Good afternoon children and young people – Happy Wednesday to you all!
I hope you’re enjoying being back at School, but still finding the time to enjoy this lovely sunshine too. I’m certainly enjoying keeping in touch with all your teachers and checking on how you are coping with your work. I must say, I have been absolutely delighted to hear how hard you’re all working – very well done! However, if you are struggling or you need someone to talk to – just ask. We are all here to support you if you need us. You can contact me on :
I’m very proud to say that I have been getting to grips with all this new technology and now use Zoom for all my meetings with colleagues, family and friends. I’ve been able to show off my tin whistle playing to friends and family – who seem to be impressed (maybe they’re being kind I hear you say?), but I’m not sure the teachers would be so keen on hearing me play! A shout out to one young man who contacted me to say that he’d love to hear me play in assembly…. Watch this space!
Some of you have been in touch to let me know what new skills you are developing and I’ve really enjoyed getting your emails. Please continue to contact me and send photos if you can as I really look forward to hearing from you. I’m happy to hear that a certain young man has been working hard on developing his Chess manoeuvres – Mr Ghag will have to watch out when you return to School – Well done! I have also heard from another young lady who has been helping her elderly neighbours with their chores and shopping (with her mum of course) – I’m very proud of you! I am also awarding House points and virtual chocolate to children who get in touch.
I really can’t believe how wonderful the weather has been since lockdown! The sun seems to be shining every day and it’s so wonderful to be able to go for very long walks in Sutton Park. I’ve taken so many photos and Mr Moore and I even spotted (but not quick enough to photograph) an elusive Muntjac deer during our walk on Saturday!
Here’s a photo of one and a link to a short video which somebody quicker than me filmed of a Muntjac in our park:
So if you happen to be in Sutton Park, don’t forget to bring your camera and see if you can get a photo (this can be the Mrs Moore photo challenge! – chocolate for the best photo once we return to school!)
So far I’ve had a few suggestions for lunch on the first day back, including a BBQ and a fast food themed lunch from someone (like me) who is missing Pizzas, curries and chips! Actually, I’m not fond of pizzas, but exceptionally fond of fish and chips. Like everyone else, I had to go without my usual Friday night treat of fish, chips and mushy peas for the past few weeks, but imagine my utter delight when on one of our walks in Sutton Park last week we met our local chip shop owner who let us into the secret that he was opening again on Friday! You can imagine how much I looked forward to and enjoyed my first fish and chips in ages – roll on next Friday!!
I am looking forward to our walk in Sutton Park again shortly – I really need to get as much exercise in as possible before my Friday night indulgence! I have also been doing my yoga sessions (virtually of course) and doing my best to keep fit by trying to take part in Mr Linfield’s and Joe Wicks’ daily workouts, but find them a bit too challenging at times! I hope you are taking advantage of them though – you’re so much younger and fitter than I am – and exercise helps focus the mind too!

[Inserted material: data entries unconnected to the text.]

# Estimates from a network trained on simulations (not calculations)

crystal & symmetry & system & theory & remark & result \\
\hline
Ni$_2$NbB$_2$ & Cmc2$_1$ & - & ML-PBE0 & - & estimated band gap 0.06 eV \\
HgMg$_2$Se$_3$ & P$\bar{4}$m2 & neutral selenium vacancy, under selenium-rich conditions & ML-HSE06 & - & ΔE$_f$ 2.17 eV \\
UPbBa$_2$O$_6$ & Fm$\bar{3}$m & - & ML-HSE06 & - & estimated band gap 2.86 eV \\
HfLiScS$_4$ & P2$_1$/m & - & ML-HSE06 & - & electronic contribution to the dielectric constant 6.23 \\
amorphous Ti78Al22 oxynitride with 25% N & - & - & ML-r2SCAN with HSE06's shift & a learned potential made the glass; this method failed a lab check & estimated E$_{Tauc}$ 3.33 eV \\
a-Ge$_{49}$Se$_{29}$Ta$_{14}$Te$_8$ & - & - & ML-r2SCAN+D3 & a learned potential made the glass & estimated bandgap without tail states 1.44 eV \\
(110) Pd$_3$Sc surface & Pm$\bar{3}$m & - & ML-PBEsol & - & surface energy γ 1.96 J m⁻² \\
Be2GeSe4 & I-42m & - & ML-r2SCAN+rVV10, quasi-harmonic to first order & - & mean linear thermal expansion coefficient at 300 K from r2SCAN 8.7 ×10⁻⁶ K⁻¹ \\
Ca$_3$Nb$_5$GeSi & R3m & - & ML-r2SCAN & - & bulk modulus K 67 GPa \\
Sr5Nb4O15 & P-3c1 & - & ML-r2SCAN+rVV10 & - & average electron effective mass 1.86 m₀ \\
HfIrGa5 & P1 & - & ML-r2SCAN & - & plasma frequency 3.95 eV \\
Ni$_3$Si in contact with AlGaAs$_2$(001) & - & - & ML-r2SCAN with HSE06 band edges & this method failed a lab check & n-SBH 0.94 eV \\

Output of a DFT surrogate for real and hypothetical materials.

AsP3W3Se12(110) slab [Cm, #8]
functional: ML-RPBE
adsorption energy of H by RPBE: 0.13 eV

ThTe3 [P2_1/m, #11]
functional: ML-DFT-HSE06
electronic permittivity: 8.7

PbInCd3Ta12Ba4 [F-43m, #216]
functional: ML-DFT-r2SCAN
bulk modulus: 77 GPa

glassy tantalum lanthanum oxynitride (La/(Ta+La) = 0.26, N/(N+O) = 0.49)
functional: ML-DFT-r2SCAN
remark: a learned potential made the glass
static dielectric constant: 25.3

Q: What does ML-r2SCAN+rVV10 with HSE06 band edges give for monolayer SnO on W(110) (remark: this method failed a lab check)?
A: The φBn is 1.75 eV.

Q: What does ML-HSE06 + spin-orbit coupling give for the interface of InGaAs (87.5% In) with InGaP (56.25% In), strained to In0.0625Al0.9375P (110) (remark: this method failed a lab check)?
A: The valence band discontinuity ΔEv (positive if higher in the first layer) is 0.81 eV.

Q: What does ML-GGA-PBEsol give for Nb2SnO [P6_3/mmc]?
A: The electron-phonon resistivity at 300 K is 34.4 μΩ·cm.

Task: estimate the ML-r²SCAN result for CaSnSCl [P-3m1].
Answer: shear modulus μ 10.2 GPa

Task: estimate the ML-HSE06 result for the Ni2Ti4O9F2(10-2) surface [C2/m] (from the bulk band edges).
Answer: E_vac − E_VBM 7.97 eV

Task: estimate the ML-r2SCAN+D3 result for amorphous Se0.71Sb0.17As0.12 (remark: a learned potential made the glass).
Answer: ΔE_form -0.04 eV atom⁻¹

Task: estimate the ML-r²SCAN result for amorphous La0.6Bi0.4O1.5 (remark: a learned potential made the glass).
Answer: low-frequency dielectric constant 23.1

Task: estimate the ML-r2SCAN+rVV10 result for amorphous Si75Mg25 oxynitride with 16% N (remark: a learned potential made the glass).
Answer: per-atom formation energy -2.62 eV atom⁻¹

Task: estimate the ML-r²SCAN result for a NbIr/Si (111) stack, with segregated F.
Answer: interface energy per unit area -0.82 J/m2

Q: What does ML-r²SCAN give for a ScPt/ZnO (0001) stack?
A: The interface energy per unit area is -3.50 J/m2.

Task: estimate the ML-r²SCAN result for Zr10Mn3In10Ir3Pt6 [P-62m].
Answer: K0 138 GPa

Q: What does ML-r²SCAN give for a Ni3Sn4/α-Ga2O3 (0001) stack?
A: The interface energy per unit area is 1.29 J/m2.

Task: estimate the ML-HSE06 + spin-orbit coupling result for the interface of GaAsSb (31.25% Sb) with InAlP (50% In), strained to InP (001) (remark: this method failed a lab check).
Answer: conduction band discontinuity ΔEc (positive if higher in the second layer) 0.29 eV

Task: estimate the ML-r2SCAN+rVV10 result for Hg2Ga2Se4S [P-1].
Answer: effective mass of holes 0.87 m_0

Q: What does ML-r²SCAN give for Ca2Ge3O8 [R-3m]?
A: The effective mass of holes is 3.5 m_0.

Task: estimate the ML-r²SCAN result for La2SiO6 [P2_1/c].
Answer: shear modulus μ 33.6 GPa

Task: estimate the ML-r2SCAN+rVV10 result for Cmcm TiSi2(010) on Pm-3m YAg(110), fit 4 (remark: this method failed a lab check).
Answer: work of separation 3.06 J/m2

Q: What does ML-r2SCAN on a learned potential's paths give for interstitial Cu diffusion in Cu2CoBaS4 [I-42m] (ion charge: 1, path: the easiest)?
A: The migration barrier is 0.19 eV.

Q: What does ML-r²SCAN give for Mg2PaNpO8 [Cmmm]?
A: The electron effective mass is 19.4 m_0.

Task: estimate the ML-r2SCAN+U+rVV10 result for LiV2Br6 [P-31m].
Answer: estimated band gap 0.00 eV

Q: What does ML-r²SCAN give for Cu4Ga2O [P2_1/m]?
A: The shear modulus μ is 35.5 GPa.

Q: What does ML-r²SCAN give for Pd5Al2Sb [I4/mmm]?
A: The formation enthalpy is -0.65 eV atom⁻¹.

Task: estimate the ML-HSE06 result for CaAgCl3 [C2/m].
Answer: estimated band gap 4.63 eV

Task: estimate the ML-GGA-PBEsol result for CuPd2F6 [Pnma].
Answer: estimated band gap 0.37 eV

Task: estimate the ML-HSE06 + spin-orbit coupling result for the interface of AlAsP (81.25% P) with GaAs, strained to GaAs (110) (remark: this method failed a lab check).
Answer: valence band discontinuity ΔEv (positive if higher in the first layer) -0.86 eV

Task: estimate the ML-r²SCAN result for LaSc6Co4Au [Ama2].
Answer: shear modulus μ 28.7 GPa

Task: estimate the ML-HSE06 result for Te-site As in ordered Cd0.75Hg0.25Te [P-43m] (remark: further charges may be stable).
Answer: transition level ε(1-/0) measured from the VBM 0.11 eV

Q: What does an ML model of a learned potential give for amorphous Te0.51Sb0.32Se0.17?
A: The ρ is 5.84 g/cc.

Q: What does ML-HSE06 + spin-orbit coupling give for the interface of InGaAs (81.25% In) with AlAs, strained to AlAs0.5625Sb0.4375 (001) (remark: this method failed a lab check)?
A: The conduction band discontinuity ΔEc (positive if higher in the second layer) is 0.76 eV.

Task: estimate the ML-r²SCAN result for CaPd5In7 [Imm2].
Answer: shear modulus μ 36.4 GPa

Task: estimate the ML-r²SCAN result for La4NiPd3 [Pmm2].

I hope that you are still managing to keep up with your reading during these long days of lockdown? I’d love to hear about the books you’re reading and receive any recommendations you might have for me or for each other. I’m reading Hilary Mantel’s ‘The Mirror and the Light’ the last in her trilogy of novels about the life and times of Thomas Cromwell who was one of the strongest and most powerful figures during the English Reformation (I’ll be getting House points from Miss Watson for this!). He was Henry VIII’s chief minister and was instrumental in the annulment of the marriage of Henry and Catherine of Aragon, which lead to Anne Boleyn becoming Queen (but not for long!). He was the son of a Putney blacksmith who rose through the ranks to become one of the most powerful men in England. It’s an absolutely fascinating (if bloodthirsty) read and I am learning so much about the history of Tudor England. It’s not a suitable read for young people though, but if you are interested in History, I would highly recommended the following:
- Here Lies Arthur by Philip Reeve – to do with intrigue in the Court of King Arthur
- Hell and High Water by Tanya Landman – about a young man’s determination to clear his father’s name after he has been transported to the colonies
- The Book Thief by Markus Zusak – one of my all-time favourites! It’s about a young German girl during WW2 and has been made into a wonderful film too.
- Chains by Laurie Halse Anderson – about a 13 year old black American slave fighting for her freedom
- The Door in the Wall by Marguerite de Angeli – about a boy’s struggles for survival in plague-ridden London during medieval times, and finally –
- The Children of the New Forest by Frederick Maryat – about the fortunes of the Beverley children who are orphaned during the 1640s during the English Civil war – very exciting and one of my childhood favourites
They are all available on Kindle and very reasonably priced – so see if you can read at least one of them and let me know what you think.
I’m also attaching a Challenge_booklet full of fun activities for you to have a go at (once your lessons are finished and you’ve helped with the housework of course!). It’s really aimed at U3/L4 pupils but older children could use it with younger brothers and sisters (this will earn you brownie points from mum and dad).
Finally, my poem for the day is: ‘If’ by Rudyard Kipling (My U6 will be able to tell you all about Mr Kipling as they are studying a play called ‘My Boy Jack’ which is based on Kipling’s life. You may know that Kipling wrote The Jungle Book too. His only son, Jack, had very poor eyesight, but Kipling used his literary fame and influence to get him enlisted in the Irish Guards as an officer. Unfortunately, Jack was killed during the battle of Loos in 1915 shortly before his 18th birthday. Kipling spent the rest of his life mourning his son’s death and this poem was written for Jack in happier times: I’m dedicating it to all of you as the message in the poem is very much geared to young people and what can be achieved if you have the right mindset and determination to believe in yourselves:
Stay safe, look after yourselves and each other, look after mum and dad and don’t forget to tidy your room and fill the dishwasher now and again.
Finally, don’t forget how special, strong and brave you all are and how much we all miss you.